Assignment
Output the data word for word. Begin at its first line and end at the line with "P 4.42 3.811 11.072".

Data records

Relaxed structures: P-31m Ta2N(10-10) on Pna21 CdP2(010)

2 cells of Ta2N(10-10) on 1 of CdP2(010), with [1-210] along [001]; the film is strained by +0.7% and −2.1% in the plane and +0.5% along its normal. The learned potential PET-MAD placed the film on the substrate, for up to three pairs of terminations. DFT then relaxed up to 6 Å on each side of the interface, with the rest of the substrate held and the rest of the film rigid, and the same atoms of each slab alone.

The interface (14 Cd, 18 N, 28 P and 36 Ta atoms), relaxed in r2SCAN+rVV10:
96
Lattice="5.1701 0 0 0 9.9192 0 0 0 46.08" pbc="T T F"
Cd 5.036 1.208 6.978
P 3.156 9.587 7.4
P 1.864 1.167 8.46
P 4.423 8.567 8.859
Cd 2.388 3.349 9.626
P 0.7 9.915 9.903
P 0.666 5.179 10.021
Cd 2.645 8.373 10.731
P 4.42 3.811 11.072
P 1.766 6.155 11.627
Cd 5.155 1.514 11.88
P 3.342 4.927 12.588
P 3.357 9.857 12.802
Cd 0.003 6.48 13.487
P 1.79 1.186 13.71
P 4.375 8.733 14.345
Cd 2.588 3.439 14.569
P 0.772 0.062 15.254
P 0.772 5.022 15.503
Cd 2.588 8.398 16.188
P 4.375 3.774 16.411
P 1.79 6.145 17.046
Cd 0.003 1.521 17.27
P 3.357 4.897 17.955
P 3.357 9.857 18.204
Cd 0.003 6.48 18.889
P 1.79 1.186 19.113
P 4.375 8.733 19.748
Cd 2.588 3.439 19.971
P 0.839 0.013 20.675
P 0.802 5.085 20.862
P 4.514 3.657 21.644
Cd 2.664 8.373 21.659
P 2.008 6.006 22.414
Cd 0.15 1.503 22.675
P 3.122 4.293 23.15
P 3.656 9.763 23.74
Cd 1.278 6.484 24.783
P 0.005 8.729 24.907
P 1.009 1.937 25.105
Cd 3.952 5.118 25.336
P 2.979 1.133 25.447
Ta 1.271 9.777 26.849
Ta 4.611 2.454 26.976
Ta 4.599 7.502 26.982
N 2.91 3.604 27.053
Ta 1.202 4.657 27.051
N 2.902 8.58 27.073
N 0.349 1.118 28.39
N 0.331 6.093 28.392
Ta 2.042 7.308 28.425
Ta 2.054 2.343 28.519
Ta 3.777 4.881 28.455
Ta 3.784 9.847 28.481
Ta 4.654 2.35 29.997
N 2.925 3.62 30.023
Ta 1.199 4.886 29.996
Ta 4.639 7.308 29.98
N 2.912 8.57 30.002
Ta 1.195 9.831 29.977
Ta 2.064 2.357 31.541
N 0.344 3.616 31.517
Ta 3.788 4.874 31.532
Ta 2.061 7.312 31.523
N 0.34 8.571 31.514
Ta 3.79 9.832 31.53
N 2.929 1.136 33.063
Ta 4.645 2.368 33.065
Ta 1.209 4.86 33.063
N 2.929 6.095 33.063
Ta 4.645 7.328 33.065
Ta 1.209 9.819 33.063
Ta 2.071 2.354 34.591
N 0.342 3.612 34.605
Ta 3.783 4.87 34.593
Ta 2.071 7.314 34.591
N 0.342 8.572 34.605
Ta 3.783 9.83 34.593
Ta 4.665 2.348 36.127
N 2.928 3.614 36.121
Ta 1.187 4.877 36.129
Ta 4.665 7.307 36.127
N 2.928 8.573 36.121
Ta 1.187 9.837 36.129
N 0.346 1.135 37.726
Ta 2.051 2.359 37.656
Ta 3.808 4.865 37.662
N 0.346 6.094 37.726
Ta 2.051 7.318 37.656
Ta 3.808 9.824 37.662
Ta 4.609 2.559 39.051
Ta 1.248 4.67 39.059
Ta 4.609 7.518 39.051
Ta 1.248 9.63 39.059
N 2.925 3.608 39.207
N 2.925 8.567 39.207

The strained slab of P-31m Ta2N(10-10) alone (18 N and 36 Ta atoms), relaxed in r2SCAN+rVV10:
54
Lattice="5.1701 0 0 0 9.9192 0 0 0 25.6" pbc="T T F"
N 3.005 3.639 6.668
N 3.005 8.598 6.668
Ta 4.653 2.554 6.819
Ta 1.358 4.723 6.818
Ta 4.653 7.513 6.819
Ta 1.358 9.682 6.818
N 0.421 1.159 8.125
N 0.421 6.118 8.125
Ta 2.138 2.388 8.175
Ta 3.873 4.888 8.175
Ta 2.138 7.348 8.175
Ta 3.873 9.848 8.175
Ta 4.738 2.381 9.71
Ta 1.273 4.897 9.71
Ta 4.738 7.34 9.71
Ta 1.273 9.856 9.71
N 3.006 3.639 9.753
N 3.006 8.598 9.753
Ta 2.146 2.377 11.256
N 0.42 3.639 11.255
Ta 3.865 4.901 11.257
Ta 2.146 7.336 11.256
N 0.42 8.598 11.255
Ta 3.865 9.861 11.257
N 3.007 1.161 12.799
Ta 4.723 2.393 12.8
Ta 1.288 4.885 12.798
N 3.007 6.12 12.799
Ta 4.723 7.353 12.8
Ta 1.288 9.844 12.798
Ta 2.15 2.38 14.326
N 0.421 3.637 14.34
Ta 3.861 4.895 14.328
Ta 2.15 7.339 14.326
N 0.421 8.597 14.34
Ta 3.861 9.855 14.328
Ta 4.743 2.373 15.862
N 3.006 3.639 15.857
Ta 1.265 4.902 15.864
Ta 4.743 7.332 15.862
N 3.006 8.598 15.857
Ta 1.265 9.862 15.864
Ta 2.129 2.384 17.392
Ta 3.886 4.89 17.398
Ta 2.129 7.343 17.392
Ta 3.886 9.85 17.398
N 0.424 1.16 17.461
N 0.424 6.119 17.461
Ta 4.688 2.584 18.786
Ta 1.326 4.696 18.795
Ta 4.688 7.543 18.786
Ta 1.326 9.655 18.795
N 3.003 3.633 18.942
N 3.003 8.592 18.942

Relaxed surfaces of HfNbC2 (R-3m)

Miller indices refer to the conventional cell with roughly a = 3.2 Å, c = 15.8 Å. A slab's termination, or an adsorbate's site, needn't be the most stable one. Unless it was free, the lattice is the bulk crystal's, which may come from another functional.

A (10-14) slab with O added as an adsorbate (C16Hf8Nb8O), relaxed in RPBE with the first 16 atoms held:
33
Lattice="6.4766 0 0 0 6.4908 0 0 0 21.9245" pbc="T T F"
C 0 3.325 6.24
C 3.238 3.325 6.24
Hf 1.619 1.645 6.335
Hf 4.857 1.645 6.335
C 0 6.473 6.259
C 3.238 6.473 6.259
Nb 1.619 4.904 6.437
Nb 4.857 4.904 6.437
C 1.619 1.615 8.538
C 4.857 1.615 8.538
C 1.619 4.91 8.508
C 4.857 4.91 8.508
Nb 0 0.049 8.615
Nb 3.238 0.049 8.615
Hf 0 3.236 8.603
Hf 3.238 3.236 8.603
Nb 1.619 1.587 10.818
Nb 4.857 1.599 10.796
Hf 1.619 4.91 10.844
Hf 4.857 4.909 10.817
C 3.243 0.025 10.885
C 6.472 0.025 10.885
C 0.003 3.23 10.899
C 3.235 3.23 10.899
Nb 3.272 3.171 12.956
Nb 6.443 3.171 12.956
C 1.619 1.697 13.093
Hf 3.24 6.482 13.131
Hf 6.475 6.482 13.131
C 4.857 1.626 13.173
C 4.857 4.784 13.201
C 1.619 4.748 13.273
O 1.618 5.639 14.397

A (10-14) slab with O added as an adsorbate (C16Hf8Nb8O), relaxed in RPBE with the first 16 atoms held:
33
Lattice="6.4766 0 0 0 6.4908 0 0 0 21.9245" pbc="T T F"
C 0 3.325 6.24
C 3.238 3.325 6.24
Hf 1.619 1.645 6.335
Hf 4.857 1.645 6.335
C 0 6.473 6.259
C 3.238 6.473 6.259
Nb 1.619 4.904 6.437
Nb 4.857 4.904 6.437
C 1.619 1.615 8.538
C 4.857 1.615 8.538
C 1.619 4.91 8.508
C 4.857 4.91 8.508
Nb 0 0.049 8.615
Nb 3.238 0.049 8.615
Hf 0 3.236 8.603
Hf 3.238 3.236 8.603
Nb 1.601 1.599 10.805
Nb 4.864 1.595 10.79
Hf 1.607 4.888 10.843
Hf 4.87 4.891 10.823
C 0.006 0.03 10.887
C 3.235 0.021 10.872
C 0.003 3.214 10.911
C 3.237 3.224 10.898
Nb 3.307 3.201 12.956
Nb 6.459 3.206 13.027
Hf 0.022 0.002 13.128
Hf 3.294 0.03 13.051
C 4.819 4.785 13.125
C 1.648 1.65 13.192
C 4.904 1.655 13.175
C 1.692 4.807 13.257
O 0.817 4.782 14.367

Relaxed structures from a DFT study of the gas-phase protolysis PtCl2(CO)2 + HN(CH3)2 → Pt(N(CH3)2)Cl(CO)2 + HCl

They can include metastable forms and fragments. Learned potentials proposed many of the starting structures.

A free molecule (4 C, 1 Cl, 6 H, 1 N, 2 O and 1 Pt atoms, singlet), relaxed in ωB97X-D3(BJ):
15
pbc="F F F"
Pt 0.265 1.206 0.437
C 0.201 -1.691 0.579
H 1.1 -1.584 1.207
H -0.683 -1.726 1.245
H 0.275 -2.663 0.056
N 0.147 -0.627 -0.412
C -1.014 -0.752 -1.28
H -1.981 -0.722 -0.741
H -0.954 -1.714 -1.821
H -1.017 0.052 -2.034
C 0.367 2.975 1.264
O 0.369 3.984 1.773
C 1.851 1.205 -0.607
O 2.779 1.139 -1.25
Cl -1.703 0.917 1.584

The reactants' complex (4 C, 2 Cl, 7 H, 1 N, 2 O and 1 Pt atoms, singlet), relaxed in ωB97X-D3(BJ):
17
pbc="F F F"
Pt 1.029 1.474 0.634
C -0.474 2.354 1.381
O -1.364 2.862 1.859
C 1.034 2.343 -1.051
O 1.067 2.843 -2.064
Cl 1.234 0.492 2.715
Cl 2.982 0.48 -0.097
C -1.297 -1.254 0.637
H -1.589 -2.318 0.533
H -1.219 -1.014 1.708
H -2.102 -0.641 0.2
N -0.036 -0.936 -0.02
H 0.732 -1.389 0.462
C -0.005 -1.269 -1.437
H -0.75 -0.657 -1.974
H -0.233 -2.333 -1.642
H 0.991 -1.038 -1.842

Relaxed structures: Fm-3m Ni(110) on Fm-3m Co(110)

1 cell of Ni(110) on 1 of Co(110), with [1-10] along [1-10]; the film is strained by +1.0% and +1.0% in the plane and −1.1% along its normal. The learned potential PET-MAD placed the film on the substrate, for up to three pairs of terminations. DFT then relaxed up to 6 Å on each side of the interface, with the rest of the substrate held and the rest of the film rigid, and the same atoms of each slab alone.

The interface (Co10Ni10), relaxed in r2SCAN+rVV10:
20
Lattice="2.4765 0 0 0 3.5023 0 0 0 38.4" pbc="T T F"
Co 1.238 1.751 7.574
Co 0 0 8.813
Co 1.238 1.751 10.051
Co 0 0 11.289
Co 1.238 1.751 12.527
Co 0 0 13.768
Co 1.238 1.751 15.001
Co 0 3.501 16.232
Co 1.239 1.749 17.465
Co 0.002 3.5 18.689
Ni 1.241 1.748 19.905
Ni 0.003 3.498 21.131
Ni 1.242 1.747 22.34
Ni 0.004 3.497 23.556
Ni 1.242 1.746 24.772
Ni 0.004 3.497 25.99
Ni 1.242 1.746 27.203
Ni 0.004 3.497 28.417
Ni 1.242 1.746 29.63
Ni 0.004 3.497 30.844

The strained slab of Fm-3m Ni(110) alone (Ni10), relaxed in r2SCAN+rVV10:
10
Lattice="2.4765 0 0 0 3.5023 0 0 0 24" pbc="T T F"
Ni 1.242 1.745 6.615
Ni 0.004 3.497 7.716
Ni 1.242 1.745 8.949
Ni 0.004 3.497 10.173
Ni 1.242 1.745 11.39
Ni 0.004 3.497 12.607
Ni 1.242 1.745 13.82
Ni 0.004 3.497 15.034
Ni 1.242 1.745 16.247
Ni 0.004 3.497 17.461

Relaxed structures: CsYbCoS3

One point defect at a time was put into CsYbCoS3: S vacancy (next to 2 Co); Co-on-Yb antisite; Yb interstitial. The perfect cell has 36 atoms. Its lattice was held, and the atoms relaxed.

CsYbCoS3 (Cmcm), spin-polarized, relaxed in PBEsol (VASP) (doubtful):
{"group": "Cmcm", "cell": {"a": 3.875, "b": 14.45, "c": 10.706}, "sites": [["Co", "4c", 0, 0.4499, 0.25], ["Cs", "4c", 0, 0.2731, 0.75], ["S", "4c", 0, 0.0169, 0.25], ["S", "8f", 0, 0.3792, 0.0737], ["Yb", "4a", 0, 0, 0]]}

CsYbCoS3 (Cmcm), spin-polarized, relaxed in r2SCAN (our DFT code) (doubtful):
{"group": "Cmcm", "cell": {"a": 3.946, "b": 15.476, "c": 10.483}, "sites": [["Co", "4c", 0, 0.4604, 0.25], ["Cs", "4c", 0, 0.2644, 0.75], ["S", "4c", 0, 0.0456, 0.25], ["S", "8f", 0, 0.387, 0.0654], ["Yb", "4a", 0, 0, 0]]}

A neutral S vacancy (next to 2 Co) in CsYbCoS3 (Cmcm), 36-atom cell, spin-polarized, relaxed in PBEsol (VASP):
{"group": "Amm2", "cell": {"a": 10.706, "b": 11.626, "c": 14.45}, "sites": [["Co", "2a", 0, 0, 0.7836], ["Co", "2b", 0.5, 0, 0.8861], ["Co", "4d", 0, 0.1684, 0.282], ["Co", "4e", 0.5, 0.2012, 0.3974], ["Cs", "2a", 0, 0, 0.0605], ["Cs", "2b", 0.5, 0, 0.603], ["Cs", "4d", 0, 0.1667, 0.5604], ["Cs", "4e", 0.5, 0.1665, 0.1109], ["S", "2a", 0, 0, 0.3491], ["S", "4c", 0.1759, 0, 0.7125], ["S", "4c", 0.3224, 0, 0.957], ["S", "4d", 0, 0.1662, 0.8501], ["S", "4e", 0.5, 0.1548, 0.8068], ["S", "8f", 0.1789, 0.1679, 0.2125], ["S", "8f", 0.3229, 0.1631, 0.4535], ["Yb", "4c", 0.2476, 0, 0.3301], ["Yb", "8f", 0.2501, 0.1654, 0.8339]]}

A neutral Yb interstitial in CsYbCoS3 (Cmcm), 36-atom cell, spin-polarized, relaxed in PBEsol (VASP) (doubtful):
37
Lattice="-5.8131 7.2251 0 5.8131 7.2251 0 0 0 -10.7059" pbc="T T T"
S -3.875 8.974 -9.86
S -0.041 9.002 -9.914
S 3.916 9.002 -9.914
Cs 1.938 11.216 -8.326
S 1.938 6.934 -8.16
S -1.939 6.942 -8.054
Co 0.004 7.881 -8.086
Co 3.872 7.881 -8.086
S 0.001 14.168 -8.054
Cs -0.008 3.893 -7.971
Co -3.875 7.878 -8.031
Cs -1.929 11.118 -7.971
S 0.059 8.82 -6.13
S 3.816 8.82 -6.13
S -3.875 8.882 -6.15
Yb 1.938 6.812 -5.415
Yb -1.946 7.142 -5.316
Yb 0.008 14.367 -5.316
Yb 1.938 9.945 -4.738
S -3.875 5.339 -4.526
S -0.09 5.311 -4.522
S 3.965 5.311 -4.522
S 1.938 7.902 -2.88
S 0.01 0.576 -2.709
Cs 1.938 3.323 -2.656
Co -0.012 6.587 -2.736
Co 3.887 6.587 -2.736
S -1.948 7.801 -2.709
Co -3.875 6.56 -2.639
Cs -1.782 3.365 -2.191
Cs -0.155 10.59 -2.191
S 0.074 5.573 -0.799
S 3.801 5.573 -0.799
S -3.875 5.477 -0.725
Yb 0 0.03 -0.063
Yb -1.937 7.255 -0.063
Yb 1.938 7.384 -0.14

Solved exercise
Relaxed structures: P-31m Ta2N(10-10) on Pna21 CdP2(010)

2 cells of Ta2N(10-10) on 1 of CdP2(010), with [1-210] along [001]; the film is strained by +0.7% and −2.1% in the plane and +0.5% along its normal. The learned potential PET-MAD placed the film on the substrate, for up to three pairs of terminations. DFT then relaxed up to 6 Å on each side of the interface, with the rest of the substrate held and the rest of the film rigid, and the same atoms of each slab alone.

The interface (14 Cd, 18 N, 28 P and 36 Ta atoms), relaxed in r2SCAN+rVV10:
96
Lattice="5.1701 0 0 0 9.9192 0 0 0 46.08" pbc="T T F"
Cd 5.036 1.208 6.978
P 3.156 9.587 7.4
P 1.864 1.167 8.46
P 4.423 8.567 8.859
Cd 2.388 3.349 9.626
P 0.7 9.915 9.903
P 0.666 5.179 10.021
Cd 2.645 8.373 10.731
P 4.42 3.811 11.072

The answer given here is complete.